When the IWL-FI began its rebuilding process in 1995, it retook the strategy posed in its founding: the rebuilding of the Fourth International.
At the time, just as in the 1982 Foundational Congress, we said we set on to carry out this task not only with “Trotskyists”, or with those who claimed to follow Trotsky. We sustain this definition today. It is closely related the Trotsky’s objective with the foundation of the Fourth, and the current situation of the “Trotskyist movement”.
By Alicia Sagra.
The building of the Fourth was not an improvised decision
Trotsky spent 10 years developing a strong fight for the recovery of the Bolshevik party and the Third International, of the degenerative process led by Stalin. This battle took place within the USSR and abroad after his expulsion from the country.
The growing advance of bureaucratic degeneration had objective bases. Among them the separation of the working class from the functions in office, due to the civil war and the demoralization due to the defeat of the 1923 German revolution. Other elements were the extermination of part of the vanguard in the civil war, the Russian backwardness, which could not be compensated when the German Revolution did not triumph, and Lenin’s death, the undisputed leader.

- _EXERCISE REQUIREMENTS_
According to the article on the rebuilding of the Fourth International, in what year did the IWL-FI begin its rebuilding process?

- _DATASET EXCERPT_
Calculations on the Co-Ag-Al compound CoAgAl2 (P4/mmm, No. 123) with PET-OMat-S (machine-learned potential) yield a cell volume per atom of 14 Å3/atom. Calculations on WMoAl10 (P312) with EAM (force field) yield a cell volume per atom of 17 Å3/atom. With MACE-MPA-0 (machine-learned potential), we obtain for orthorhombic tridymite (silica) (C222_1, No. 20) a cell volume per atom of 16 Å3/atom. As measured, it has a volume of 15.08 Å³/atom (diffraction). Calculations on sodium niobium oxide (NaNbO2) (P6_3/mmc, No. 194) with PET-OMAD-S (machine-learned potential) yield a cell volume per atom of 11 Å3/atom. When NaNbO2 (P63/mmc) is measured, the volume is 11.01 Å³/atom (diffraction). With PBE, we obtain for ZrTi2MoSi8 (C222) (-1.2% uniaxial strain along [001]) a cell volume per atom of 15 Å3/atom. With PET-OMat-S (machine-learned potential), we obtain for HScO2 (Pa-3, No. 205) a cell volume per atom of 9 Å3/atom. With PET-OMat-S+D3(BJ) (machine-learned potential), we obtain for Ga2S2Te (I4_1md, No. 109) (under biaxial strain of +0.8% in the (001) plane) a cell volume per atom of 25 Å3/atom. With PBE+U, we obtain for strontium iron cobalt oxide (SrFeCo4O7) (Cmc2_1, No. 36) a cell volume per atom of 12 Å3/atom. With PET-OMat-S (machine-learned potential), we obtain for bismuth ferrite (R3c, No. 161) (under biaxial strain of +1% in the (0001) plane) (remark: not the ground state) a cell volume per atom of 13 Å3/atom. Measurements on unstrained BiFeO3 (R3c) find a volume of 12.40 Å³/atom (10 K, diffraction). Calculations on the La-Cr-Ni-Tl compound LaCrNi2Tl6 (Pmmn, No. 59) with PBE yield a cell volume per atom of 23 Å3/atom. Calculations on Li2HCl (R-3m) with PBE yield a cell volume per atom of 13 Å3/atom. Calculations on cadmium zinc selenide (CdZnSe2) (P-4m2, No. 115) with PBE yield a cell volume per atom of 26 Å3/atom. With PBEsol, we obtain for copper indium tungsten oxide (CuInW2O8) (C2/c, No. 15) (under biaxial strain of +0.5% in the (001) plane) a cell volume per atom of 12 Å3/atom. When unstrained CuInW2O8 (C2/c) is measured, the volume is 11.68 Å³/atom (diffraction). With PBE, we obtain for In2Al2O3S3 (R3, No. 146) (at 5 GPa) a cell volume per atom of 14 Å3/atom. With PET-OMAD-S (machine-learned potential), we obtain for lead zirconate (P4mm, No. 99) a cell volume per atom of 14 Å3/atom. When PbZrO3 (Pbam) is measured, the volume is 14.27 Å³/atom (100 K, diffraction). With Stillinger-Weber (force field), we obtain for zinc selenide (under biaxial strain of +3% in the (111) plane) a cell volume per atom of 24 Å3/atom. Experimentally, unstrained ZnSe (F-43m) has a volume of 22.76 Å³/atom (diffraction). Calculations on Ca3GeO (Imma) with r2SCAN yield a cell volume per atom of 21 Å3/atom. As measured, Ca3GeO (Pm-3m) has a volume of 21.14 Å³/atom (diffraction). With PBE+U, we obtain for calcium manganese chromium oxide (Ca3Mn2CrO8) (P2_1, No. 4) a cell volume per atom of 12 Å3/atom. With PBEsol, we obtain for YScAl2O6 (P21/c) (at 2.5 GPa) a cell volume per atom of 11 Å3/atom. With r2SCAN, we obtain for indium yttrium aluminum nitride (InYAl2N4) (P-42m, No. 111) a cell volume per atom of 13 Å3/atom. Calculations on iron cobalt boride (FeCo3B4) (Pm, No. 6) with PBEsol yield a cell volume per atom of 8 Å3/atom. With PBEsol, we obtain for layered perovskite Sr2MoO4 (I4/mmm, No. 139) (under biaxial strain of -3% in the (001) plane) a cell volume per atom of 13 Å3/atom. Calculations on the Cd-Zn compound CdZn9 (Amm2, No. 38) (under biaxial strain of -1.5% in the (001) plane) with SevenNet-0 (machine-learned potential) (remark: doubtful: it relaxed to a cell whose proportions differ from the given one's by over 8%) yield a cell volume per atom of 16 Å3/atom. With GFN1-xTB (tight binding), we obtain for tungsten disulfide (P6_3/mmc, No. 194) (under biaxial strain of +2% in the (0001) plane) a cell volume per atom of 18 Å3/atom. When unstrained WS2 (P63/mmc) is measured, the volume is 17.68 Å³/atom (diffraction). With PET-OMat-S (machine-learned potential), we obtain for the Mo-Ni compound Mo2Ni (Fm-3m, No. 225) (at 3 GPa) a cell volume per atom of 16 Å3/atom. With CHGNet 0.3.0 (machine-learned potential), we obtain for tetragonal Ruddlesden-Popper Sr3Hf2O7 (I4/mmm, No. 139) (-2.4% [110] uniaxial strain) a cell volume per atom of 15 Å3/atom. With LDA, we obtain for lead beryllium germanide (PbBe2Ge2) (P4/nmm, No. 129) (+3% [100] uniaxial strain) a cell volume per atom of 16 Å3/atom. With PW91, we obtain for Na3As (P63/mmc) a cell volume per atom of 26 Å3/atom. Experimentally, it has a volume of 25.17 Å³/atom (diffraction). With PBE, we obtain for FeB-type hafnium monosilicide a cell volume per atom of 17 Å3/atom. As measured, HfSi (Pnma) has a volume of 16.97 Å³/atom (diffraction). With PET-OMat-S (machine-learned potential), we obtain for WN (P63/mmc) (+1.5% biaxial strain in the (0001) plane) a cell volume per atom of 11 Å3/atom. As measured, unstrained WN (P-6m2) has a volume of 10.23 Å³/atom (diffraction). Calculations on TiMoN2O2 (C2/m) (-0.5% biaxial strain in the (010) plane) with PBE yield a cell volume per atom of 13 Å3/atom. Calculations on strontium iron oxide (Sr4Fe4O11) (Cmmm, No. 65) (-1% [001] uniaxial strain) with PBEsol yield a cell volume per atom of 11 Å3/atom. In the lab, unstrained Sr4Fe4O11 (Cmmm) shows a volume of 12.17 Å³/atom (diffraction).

- _WRITTEN RESPONSE_
1995